US-Taliban Peace Deal What next?
Zafar Iqbal Yousafzai
Finally, the United States and Taliban have signed a peace deal in Doha, the capital of Qatar, after 18-month-long negotiations. As per the terms of the agreement, the United States will start withdrawing its troops within 135 days of the deal and will have to complete it within fourteen months—as per an announcement by a spokesman for US Forces in Afghanistan, the troop withdrawal started on March 09. On the eve of deal-signing ceremony, US Secretary of State Mike Pompeo said that the deal was conditional and that the Taliban would have to keep its promises; must cut its ties with the Al-Qaeda and other terrorist groups; and keep continue fighting against the ISIS. On various grounds, questions are being raised on the future setup in Afghanistan as there are apprehensions that the country might again plunge in a civil war like that of the 1990s.
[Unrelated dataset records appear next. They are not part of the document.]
Computed properties of BaNiCuSi (P-6m2)

This crystal was built from SrNiCuSi (P-6m2) by replacing Sr by Ba.

Method
r2SCAN: meta-GGA DFT (our DFT code), gave the structure
PBEsol: plane-wave DFT (our DFT code), relaxed for itself

Computing times, on virtual CPUs of a shared Intel Xeon server
Method | k-points | One run
r2SCAN (our DFT code) | 10×10×4 | 2.7 min on 1 CPU
PBEsol (our DFT code) | 10×10×4 | 1.8 min on 1 CPU
SCAN (VASP) | 10×10×4 | not given
SCAN+rVV10 (VASP) | 10×10×4 | not given
HSE06 (our DFT code) | 8×8×3 | 2 min on 4 CPUs
One run is the wall time to compute the 8-atom cell from scratch, at fixed geometry with those k-points, plus any analysis of its bands, orbitals and charges, which differs between methods.

The properties listed below are for a state with no moment on Ni. The resistivity is only the part that phonons cause in a perfect, ordered crystal, by the Boltzmann equation with harmonic phonons and no thermal expansion. In tests, half of 74 compounds measured 1.1 to 2 times r2SCAN's value, or 1.2 to 2.1 times PBEsol's, in part from their defects. A quarter measured more, carbides often several times as much, and a few about a third less than was computed. The mean over directions is the inverse of the mean conductivity, and is near a polycrystal's value.

Structure
data_BaNiCuSi
_symmetry_space_group_name_H-M 'P-6m2'
_symmetry_Int_Tables_number 187
_cell_length_a 4.099
_cell_length_b 4.099
_cell_length_c 11.225
_cell_angle_alpha 90
_cell_angle_beta 90
_cell_angle_gamma 120
loop_
_atom_site_label
_atom_site_fract_x
_atom_site_fract_y
_atom_site_fract_z
Si1 0.3333 0.6667 0.2564
Ni1 0.6667 0.3333 0.276
Cu1 0 0 0.2184
Ba1 0.6667 0.3333 0
Ba2 0 0 0.5

Stability
At 0 K, r2SCAN finds no imaginary vibration in a supercell of 256 atoms.

Properties
Property | r2SCAN | PBEsol
Formation energy (eV/atom) | −0.362 | −0.373
Volume per atom (Å³) | 20.42 | 19.87
Resistivity from phonons at 300 K (mean over directions), in μΩ cm | 20.5 | 21.8
Bulk modulus (GPa) | n/a | 73

It has no band gap in r2SCAN. It has none in HSE06 either.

Crystal record: Ta2V3N5 (P-6m2)

This crystal was modelled from Ta2W3N5 (P-6m2; itself made from WN by substitution) by replacing W by V.

r2SCAN: meta-GGA DFT, gave the structure
PBEsol: plane-wave DFT, relaxed for itself
PET-OMat-S: machine-learned potential, relaxed for itself

Computing times, on virtual CPUs of a shared AMD EPYC server
Method | k-points | One run
r2SCAN | 13×13×2 | 50 s on 1 CPU
PBEsol | 13×13×2 | 34 s on 1 CPU
r2SCAN+D3(BJ)-ATM | 13×13×2 | 26 s on 1 CPU
HSE06 | 12×12×2 | 38 s on 4 CPUs
PET-OMat-S | n/a | under 1 s on 1 CPU
PBEsol+DMFT (w2dynamics) | 20×20×4 | not given
One run is the wall time to compute the 10-atom cell from scratch, at fixed geometry with those k-points, plus any analysis of its bands, orbitals and charges, which differs between methods. DMFT's k-points and times are for primitive cells, which can have fewer atoms, and one run covers its bands and all the iterations of its loop.

The density of states is a broadened average over interpolated bands, and can be 20% or more from the value at the Fermi level itself.

The crystal is hexagonal (P-6m2). Its primitive cell in JSON:
{"lattice_angstrom": [[2.831, 0.0, 0.0], [-1.4155, 2.4517, 0.0], [0.0, 0.0, 13.6687]], "species": ["N", "N", "N", "N", "N", "Ta", "Ta", "V", "V", "V"], "fractional": [[0.6667, 0.3333, 0.9047], [0.6667, 0.3333, 0.0953], [0.6667, 0.3333, 0.309], [0.6667, 0.3333, 0.5], [0.6667, 0.3333, 0.691], [0.0, 0.0, 0.2023], [0.0, 0.0, 0.7977], [0.0, 0.0, 0.0], [0.0, 0.0, 0.4048], [0.0, 0.0, 0.5952]]}

At 0 K, PBEsol finds no imaginary vibration in a supercell of 500 atoms.

Property | r2SCAN | PBEsol | PET-OMat-S
Formation energy (eV/atom) | −1.286 | −1.296 | −1.163
Volume per atom (Å³) | 9.49 | 9.34 | 9.60
Bulk modulus (GPa) | n/a | 351 | 333
Density of states at E_F (states/eV per atom) | 0.07 | 0.11 | n/a
Shear modulus (GPa) | n/a | 258 | 231
Debye temperature from elasticity (K) | n/a | 778 | 740
Highest phonon at Γ (cm⁻¹) | n/a | 659 | 638

It has no band gap in r2SCAN, and the states at the Fermi level are mainly V d and Ta d. It has none in HSE06 either. Dynamical mean-field theory (PBEsol+DMFT in w2dynamics; U = 5.8 eV and J = 0.64 eV on V d; a static U of 6 eV on N p) describes the paramagnet at 600 K. Such results depend on U and J, and some true Mott insulators stay metals. The paramagnet is a Fermi liquid. It has a mass enhancement of 1.2 and no large unscreened d moment.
Pb4HfZrTi2O12 (I4mm)

Pb4HfZrTi2O12 was modelled from Pb2ZrTiO6 (P4mm; itself made from PbTiO3 by substitution) by replacing 50% of the Zr by Hf in an ordered pattern.

The geometry is from PBEsol (VASP, 520 eV cutoff) under symmetry constraints. Single-point runs followed with the hybrid HSE06 (VASP) and mBJ (VASP). Values from the machine-learned potential SevenNet-l3i5 follow a separate relaxation.

Computing times, on virtual CPUs of a shared server
Method | k-points | One run
PBEsol (VASP) | 4×4×4 | 3.8 min on 6 CPUs
mBJ (VASP) | 4×4×4 | 49 min on 2 CPUs
HSE06 (VASP) | 2×2×2 | 13 min on 8 CPUs
SevenNet-l3i5 | n/a | 2 s on 1 CPU
One run is the wall time to compute the 20-atom cell from scratch, at fixed geometry with those k-points, plus any analysis of its bands, orbitals and charges, which differs between methods.

Spin-orbit coupling is left out of the properties listed below, though the crystal holds Pb.

The crystal is tetragonal, I4mm (No. 107), with a = 7.965 Å, c = 8.449 Å. Its sites are O 8d (0, 0.257, 0.746), 8d (0, 0.258, 0.245), 4b (0, 1/2, 0.498), 2a (0, 0, 0.015), 2a (0, 0, 0.518); Ti 4b (0, 1/2, 0.289); Hf 2a (0, 0, 0.780); Zr 2a (0, 0, 0.282); Pb 8c (0.249, 0.249, 0.061). Hf has 6 O at 1.98 to 2.22 Å; Zr has 6 O at 1.99 to 2.26 Å; Ti has 5 O at 1.76 to 1.97 Å.

Band gap (eV): PBEsol gives 2.37, HSE06 gives 3.53, mBJ gives 3.18
Formation energy (eV/atom): PBEsol gives −2.514, SevenNet-l3i5 gives −2.409
Volume per atom (Å³): PBEsol gives 13.40, SevenNet-l3i5 gives 14.15
Bulk modulus (GPa): SevenNet-l3i5 gives 90
Harmonic-mean hole mass (m_e): PBEsol gives 0.52, mBJ gives 0.63

In PBEsol the gap is direct in this ordered cell; the valence edge is mainly O p and Pb s; the conduction edge is mainly Ti d.

At 0 K, SevenNet-l3i5 finds no imaginary vibration at the zone centre.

Tetragonal WTaGe2Si2 from first principles

This crystal was derived from WMoGe2Si2 (P4/mmm; itself made from WMoSi4 by substitution) by replacing Mo by Ta.

Method
The geometry is from PBEsol (VASP, 500 eV cutoff) under symmetry constraints. Values from the machine-learned potential MACE-MPA-0 follow a separate relaxation.

Computing times, on virtual CPUs of a shared server
Method | k-points | One run
PBEsol (VASP) | 12×12×5 | not given
r2SCAN (GPAW) | 12×12×5 | 5.9 min on 2 CPUs
MACE-MPA-0 | n/a | under 1 s on 1 CPU
One run is the wall time to compute the 6-atom cell from scratch, at fixed geometry with those k-points, plus any analysis of its bands, orbitals and charges, which differs between methods.

The plasma energy is the unscreened one, from the bands' slopes on the Fermi surface, which was sampled on a fine grid of its own, and not on the k-mesh. It is not the plasmon's energy, which is shifted by transitions between bands. Among metals that have been measured, Drude fits to optical data mostly come within 10% of such values for simple and noble metals. They are up to about 40% lower for transition metals and their compounds, and lower still for strongly correlated ones. The mean over directions is a root mean square, and can be far from the value in any one direction: here the values in the basal plane and along c differ by a factor of up to 1.7. Spin-orbit coupling can matter with Ta and W: in tests on metals with 5d elements, it lowered the plasma energy by 5% typically and 17% at most. The product ρλ of resistivity and mean free path follows from the Fermi surface alone, which was sampled on a fine grid of its own, and not on the k-mesh. It assumes one mean free path λ for all electrons, and gives neither ρ nor λ by itself. The smaller it is, the less resistivity a thin film's or wire's surfaces add. As a guide to real films it is rough: among metals that have been measured, fits to resistivity against thickness match it for some, and are larger for most, at times tenfold. The mean over directions is a harmonic one, and can be far from the value in any one direction: here the values in the basal plane and along c differ by a factor of up to 2.5. Spin-orbit coupling can matter with Ta and W: in tests on W and Pt, it raised ρλ by 10 to 25%.

Properties
Property | Method and value
Formation energy (eV/atom) | PBEsol gives −0.310, MACE-MPA-0 gives −0.173
Volume per atom (Å³) | PBEsol gives 14.59, MACE-MPA-0 gives 14.83
Drude plasma energy (mean over directions), in eV | PBEsol gives 3.93
Resistivity times mean free path, ρλ (mean over directions), in 10⁻¹⁶ Ω m² | PBEsol gives 21.7

It has no band gap in PBEsol, and the states at the Fermi level are mainly W d and Ta d.

Stability
At 0 K, PBEsol in the program GPAW finds no imaginary vibration at the zone centre.

Structure
The crystal is tetragonal, P4/mmm (No. 123), with a = 3.274 Å, c = 8.165 Å. Its sites are Si 2g (0, 0, 0.342); Ge 2h (1/2, 1/2, 0.172); Ta 1a (0, 0, 0); W 1d (1/2, 1/2, 1/2).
Tetragonal Rh6Mg4InGa from first principles

This crystal was modelled from Rh3Zn2In (P4/mmm) by replacing Zn by Mg, then replacing 50% of the In by Ga in an ordered pattern.

r2SCAN: meta-GGA DFT (our DFT code), gave the structure
HSE06: hybrid DFT (our DFT code), relaxed for itself
PBEsol: plane-wave DFT (our DFT code), relaxed for itself
PET-MAD-S 1.6: machine-learned potential, relaxed for itself

Computing times, on virtual CPUs of a shared Intel Xeon server
Method | k-points | One run
r2SCAN (our DFT code) | 7×7×7 | 6.6 min on 2 CPUs
r2SCAN (VASP) | 7×7×7 | not given
PBEsol (our DFT code) | 7×7×7 | 2.7 min on 1 CPU
MS1 (VASP) | 7×7×7 | not given
r2SCAN+SOC (our DFT code) | 7×7×7 | 5.7 min on 2 CPUs
HSE06 (our DFT code) | 7×7×7 | 2.1 min on 12 CPUs
HSEsol (our DFT code) | 7×7×7 | 2.7 min on 12 CPUs
PET-MAD-S 1.6 | n/a | under 1 s on 1 CPU
One run is the wall time to compute the 12-atom cell from scratch, at fixed geometry with those k-points, plus any analysis of its bands, orbitals and charges, which differs between methods.

HSE06 tends to make a metal's bands too wide and its moments too large, so a GGA is often nearer to measurement. The density of states is a broadened average over interpolated bands, and can be 20% or more from the value at the Fermi level itself.

{"space_group": "I4/mmm (No. 139)", "abc_angstrom": [4.38, 4.38, 18.545], "angles": [90, 90, 90], "sites": [["Mg", "4e", 0, 0, 0.3331], ["Mg", "4e", 0, 0, 0.168], ["Rh", "4d", 0, 0.5, 0.25], ["Rh", "8g", 0, 0.5, 0.0816], ["Ga", "2b", 0, 0, 0.5], ["In", "2a", 0, 0, 0]]}

Property | r2SCAN | HSE06 | PBEsol | PET-MAD-S 1.6
Formation energy (eV/atom) | −0.560 | −0.715 | −0.486 | −0.565
Volume per atom (Å³) | 14.83 | 14.75 | 14.70 | 14.79
Bulk modulus (GPa) | n/a | n/a | 145 | 130
Density of states within 0.4 eV of E_F (states/eV per atom) | 0.41 | 0.30 | 0.48 | n/a
Shear modulus (GPa) | n/a | n/a | 74 | 77
Debye temperature from elasticity (K) | n/a | n/a | 400 | 407

It has no band gap in r2SCAN, and the states at the Fermi level are mainly Rh d. It has none in HSE06 or HSEsol either.

At 0 K, PBEsol finds no imaginary vibration at the zone centre. Its r2SCAN energy of mixing from Rh3Mg2In and Rh3Mg2Ga in the P4/mmm structure is +18 meV/atom.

Sr4B2O6BrCl (P3m1)

Sr4B2O6BrCl was derived from Ba2BO3Br (P-3m1) by replacing 50% of the Br by Cl in an ordered pattern, then replacing Ba by Sr.

How was it computed?
r2SCAN: meta-GGA DFT (our DFT code), gave the structure
HSE06: hybrid DFT (our DFT code), at the r2SCAN geometry
PBEsol: plane-wave DFT (our DFT code), relaxed for itself

Computing times, on virtual CPUs of a shared AMD EPYC server
Method | k-points | One run
r2SCAN (our DFT code) | 5×5×2 | 54 s on 1 CPU
PBEsol (our DFT code) | 5×5×2 | 34 s on 1 CPU
r2SCAN+D3(BJ)-ATM (our DFT code) | 5×5×2 | 36 s on 1 CPU
DD-r2SCANH (VASP) | 3×3×1 | not given
HSE06 (our DFT code) | 4×4×2 | 2.1 min on 1 CPU
One run is the wall time to compute the 14-atom cell from scratch, at fixed geometry with those k-points, plus any analysis of its bands, orbitals and charges, which differs between methods. One run of DD-r2SCANH (VASP) leaves out the run for its permittivity. Semilocal runs correct the energies, forces and stresses of HSE06 (our DFT code) for a coarse k-mesh, and a single run's time leaves them out.

The formation energy's elemental references include the Br2 molecule. The HSE06 k-mesh is coarse, which can put its gap about 0.05 eV off.

Where are the atoms?
The crystal is trigonal (P3m1). Its primitive cell in POSCAR format:
Sr4B2O6BrCl
1.0
5.2922 0 0
-2.6461 4.5832 0
0 0 10.2227
B O Cl Br Sr
2 6 1 1 4
Direct
0 0 0.1347
0 0 0.866
0.1505 0.8495 0.8671
0.8495 0.1505 0.1336
0.1505 0.3011 0.8671
0.8495 0.6991 0.1336
0.6989 0.8495 0.8671
0.3009 0.1505 0.1336
0.3333 0.6667 0.3827
0.6667 0.3333 0.6105
0.3333 0.6667 0.075
0.6667 0.3333 0.9287
0.3333 0.6667 0.6992
0.6667 0.3333 0.301

B has 3 O at 1.38 Å.

What is known of its stability?
At 0 K, r2SCAN finds no imaginary vibration at the zone centre.

What does the calculation predict?
Property | r2SCAN | HSE06 | PBEsol
Band gap (eV) | 3.74 | 4.69 | 3.28
Formation energy (eV/atom) | −3.027 | n/a | −2.836
Volume per atom (Å³) | 17.71 | n/a | 17.31
Mean static permittivity | 8.7 | n/a | 9.5
Bulk modulus (GPa) | n/a | n/a | 57
Harmonic-mean electron mass (m_e) | 0.517 | 0.498 | 0.471

In r2SCAN the gap is direct; the valence edge is mainly O p. The hybrid DD-r2SCANH in the program VASP disagrees on the band gap, giving 6.41 eV.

Computed properties of MoReS4 (Pm)

The starting structure is that of MoS2 (R3m), with 1/2 of the Mo replaced by Re in one ordered arrangement.

Structure relaxed by PBE+D3(BJ) in a DFT program. Relaxed separately: r2SCAN+D3(BJ)-ATM.

Computing times, on virtual CPUs of a shared Intel Xeon (Granite Rapids) server
Method | k-points | One run
PBE+D3(BJ) | 7×11×6 | 1.8 min on 1 CPU
r2SCAN+D3(BJ)-ATM | 7×11×6 | 1.9 min on 1 CPU
One run is the wall time to compute the 6-atom cell from scratch, at fixed geometry with those k-points, plus any analysis of its bands, orbitals and charges, which differs between methods.

The density of states is a broadened average over interpolated bands, and can be 20% or more from the value at the Fermi level itself. The formation energy's elemental references include the S8 molecule.

The crystal is monoclinic (Pm). Its primitive cell in POSCAR format:
MoReS4
1.0
5.4594 0 0.0048
0 3.113 0
-1.8147 0 6.0109
S Mo Re
4 1 1
Direct
0.5844 0 0.7482
0.7505 0 0.2529
0.0764 0.5 0.7283
0.2578 0.5 0.2731
0.0185 0 0.0015
0.4805 0.5 0

Property | PBE+D3(BJ) | r2SCAN+D3(BJ)-ATM
Formation energy (eV/atom) | −0.722 | −0.752
Volume per atom (Å³) | 17.03 | 17.97
Bulk modulus (GPa) | 56 | n/a
Density of states at E_F (states/eV per atom) | 0.46 | 0.50
Shear modulus (GPa) | 39 | n/a
Highest phonon at Γ (cm⁻¹) | 402 | n/a

It has no band gap in PBE+D3(BJ), and the states at the Fermi level are mainly Re d, S p and Mo d.

At 0 K, PBE+D3(BJ) finds no imaginary vibration at the zone centre.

Why this peace deal has come so late and why Washington has finally given up on a military solution? What will be the potential future setup and whether it will sustain or unravel again? What would be the implications of the US withdrawal and how it would differ from the Soviet withdrawal? What role the Taliban would play in the Afghan parliament? Would the future setup, where the Taliban will be a part of the government or at least a political force, be successful without any fear of spiralling into yet another conflict? What would be the input of the regional countries to the future political landscape of Afghanistan? All these questions warrant answers but most of the experts, in one way or another, are in disarray vis-à-vis the future political setup in Afghanistan.